Text passage ::

'''

“Puerto Rico,
You lovely island . . .”
“I like to be in America!
O.K. by me in America!”
(From West Side Story, “America,” lyrics by Stephen Sondheim)

With much of the focus by Republicans on “demographics” and as conservatives review their positions on immigration and attitudes towards American Hispanics post-election disaster, they should be paying more attention to one historic vote that took place on Election Day 2012.

A majority of the electorate of Puerto Rico voted on that day to follow in the footsteps of Hawaii and Alaska in achieving full American statehood and becoming the 51st state.

Congress will still have to admit Puerto Rico before it can become a state, and it is doubtful that the Republicans who now control the House of Representatives would support a move that would probably result in Democrats winning two more Senate seats and increasing their numbers in the House.

After all, while the residents of the Atlantic Ocean island are not allowed to vote in U.S. presidential elections, close to 85 percent of stateside Puerto Ricans did vote for Barack Obama on November 6th. You do not have to be a political expert to presume that Obama’s margin of victory on the island would have been as wide as among Puerto Ricans in New York.

So expect the issue to become a central debating point in Washington and certainly among Hispanics, with Democrats pledging to support Puerto Rican statehood if they take the House in 2014.

More than 3,700,000 people live on the island that came under U.S. control in 1898 and an even larger number of Puerto Ricans (more than 4,600,000) reside in the 50 states and DC. As the second largest Hispanic group in the U.S., Puerto Ricans represent a significant electorate bloc.

And in the aftermath of the 2012 election, just as the party tries to recover from Mitt Romney’s abysmal performance among Latino voters, GOP opposition to admitting Puerto Rico into the union could help Democrats in promoting their Republicans-hate-Hispanics narrative even if GOP lawmakers suddenly declare their support for comprehensive immigration reform that until recently many of them decried as “amnesty” or if party activists draft Senator Marco Rubio to run for president in 2016.

For what it’s worth, the 2012 Republican Party platform did express support for the right of Puerto Rico to be admitted into the union and President Obama has yet to state his position on the issue. But according to a recent FOX News Latino report, most GOP House members are opposed to the idea, and with conservative House Democrats in decline, it is more than likely that Democratic members will back statehood if politicians in Puerto Rico decide to push the issue.

In any case, while Republican politicos will face an electoral dilemma — whether opposing statehood for Puerto Rico would antagonize Latino voters — conservative intellectuals will have to consider whether admitting a state whose official language is Spanish and one that would immediately become the poorest American state (with a median household income of about $18,000, half that of Mississippi, currently the poorest state) squares with the movement’s traditional principles that reject multiculturalism and bilingualism and discourage economic dependency on government largesse.

'''

Work to complete ::
1 - Explain in one to three sentences why the article on Puerto Rican statehood considers it doubtful that the Republicans controlling the House of Representatives would support admitting Puerto Rico.
2 - According to the article on Puerto Rican statehood, in what year did the island come under U.S. control?

Given information ::
'''

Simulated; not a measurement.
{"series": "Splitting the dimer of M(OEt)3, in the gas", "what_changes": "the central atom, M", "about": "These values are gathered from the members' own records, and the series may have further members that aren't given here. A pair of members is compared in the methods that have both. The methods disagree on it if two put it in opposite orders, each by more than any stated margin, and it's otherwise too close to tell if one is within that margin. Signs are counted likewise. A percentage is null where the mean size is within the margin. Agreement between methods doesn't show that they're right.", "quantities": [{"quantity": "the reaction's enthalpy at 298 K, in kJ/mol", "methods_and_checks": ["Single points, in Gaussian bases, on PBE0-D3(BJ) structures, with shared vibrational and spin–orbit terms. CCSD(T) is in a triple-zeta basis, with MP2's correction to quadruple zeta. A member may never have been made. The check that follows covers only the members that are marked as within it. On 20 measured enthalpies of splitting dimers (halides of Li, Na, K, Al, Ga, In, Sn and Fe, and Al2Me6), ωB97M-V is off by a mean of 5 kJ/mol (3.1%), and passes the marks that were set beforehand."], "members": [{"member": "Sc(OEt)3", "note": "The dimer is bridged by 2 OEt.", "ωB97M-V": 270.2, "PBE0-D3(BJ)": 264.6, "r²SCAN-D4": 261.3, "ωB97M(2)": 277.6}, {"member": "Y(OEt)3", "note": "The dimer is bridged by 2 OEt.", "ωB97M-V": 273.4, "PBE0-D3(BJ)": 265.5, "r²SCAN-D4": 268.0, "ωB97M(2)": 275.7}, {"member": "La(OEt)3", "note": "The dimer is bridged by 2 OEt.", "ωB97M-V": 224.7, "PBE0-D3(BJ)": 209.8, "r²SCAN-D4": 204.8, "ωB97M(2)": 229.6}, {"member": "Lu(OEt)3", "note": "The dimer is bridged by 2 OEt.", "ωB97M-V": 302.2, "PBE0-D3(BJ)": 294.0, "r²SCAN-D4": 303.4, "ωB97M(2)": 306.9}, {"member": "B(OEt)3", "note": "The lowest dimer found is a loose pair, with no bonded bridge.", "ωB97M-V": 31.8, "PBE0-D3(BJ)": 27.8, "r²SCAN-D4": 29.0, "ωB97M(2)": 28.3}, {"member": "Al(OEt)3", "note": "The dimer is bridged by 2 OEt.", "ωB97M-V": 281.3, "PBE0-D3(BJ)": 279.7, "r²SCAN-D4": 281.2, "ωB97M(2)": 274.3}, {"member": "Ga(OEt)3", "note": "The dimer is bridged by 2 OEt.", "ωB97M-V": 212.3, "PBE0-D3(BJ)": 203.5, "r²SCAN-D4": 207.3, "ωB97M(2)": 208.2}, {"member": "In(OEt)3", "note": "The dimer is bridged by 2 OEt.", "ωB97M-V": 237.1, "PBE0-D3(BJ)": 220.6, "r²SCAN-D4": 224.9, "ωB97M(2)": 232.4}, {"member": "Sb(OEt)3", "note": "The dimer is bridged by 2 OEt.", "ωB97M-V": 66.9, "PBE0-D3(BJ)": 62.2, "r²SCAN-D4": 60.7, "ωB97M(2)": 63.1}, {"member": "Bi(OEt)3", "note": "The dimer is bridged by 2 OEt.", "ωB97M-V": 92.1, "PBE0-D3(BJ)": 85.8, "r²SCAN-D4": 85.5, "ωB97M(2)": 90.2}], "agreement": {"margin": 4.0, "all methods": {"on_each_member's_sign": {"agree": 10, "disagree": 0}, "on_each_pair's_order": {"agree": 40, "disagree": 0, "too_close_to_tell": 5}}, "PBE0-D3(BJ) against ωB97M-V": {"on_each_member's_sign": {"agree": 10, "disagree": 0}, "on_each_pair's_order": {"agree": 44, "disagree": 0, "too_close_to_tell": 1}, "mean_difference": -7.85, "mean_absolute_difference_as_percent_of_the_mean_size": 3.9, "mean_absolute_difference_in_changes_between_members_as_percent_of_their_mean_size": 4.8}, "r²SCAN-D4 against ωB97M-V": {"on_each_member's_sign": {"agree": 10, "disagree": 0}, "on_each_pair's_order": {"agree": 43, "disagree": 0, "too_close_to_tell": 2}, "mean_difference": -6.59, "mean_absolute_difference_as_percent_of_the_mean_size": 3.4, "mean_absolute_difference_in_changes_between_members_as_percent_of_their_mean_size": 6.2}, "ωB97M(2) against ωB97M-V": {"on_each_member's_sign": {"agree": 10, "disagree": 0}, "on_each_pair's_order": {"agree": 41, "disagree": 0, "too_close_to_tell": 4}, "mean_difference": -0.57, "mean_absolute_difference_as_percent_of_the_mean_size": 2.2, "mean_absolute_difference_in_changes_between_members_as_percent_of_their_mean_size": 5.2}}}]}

'''

Responses for each task ::
1 - Admitting Puerto Rico would probably result in Democrats winning two more Senate seats and increasing their numbers in the House.

2 - 1898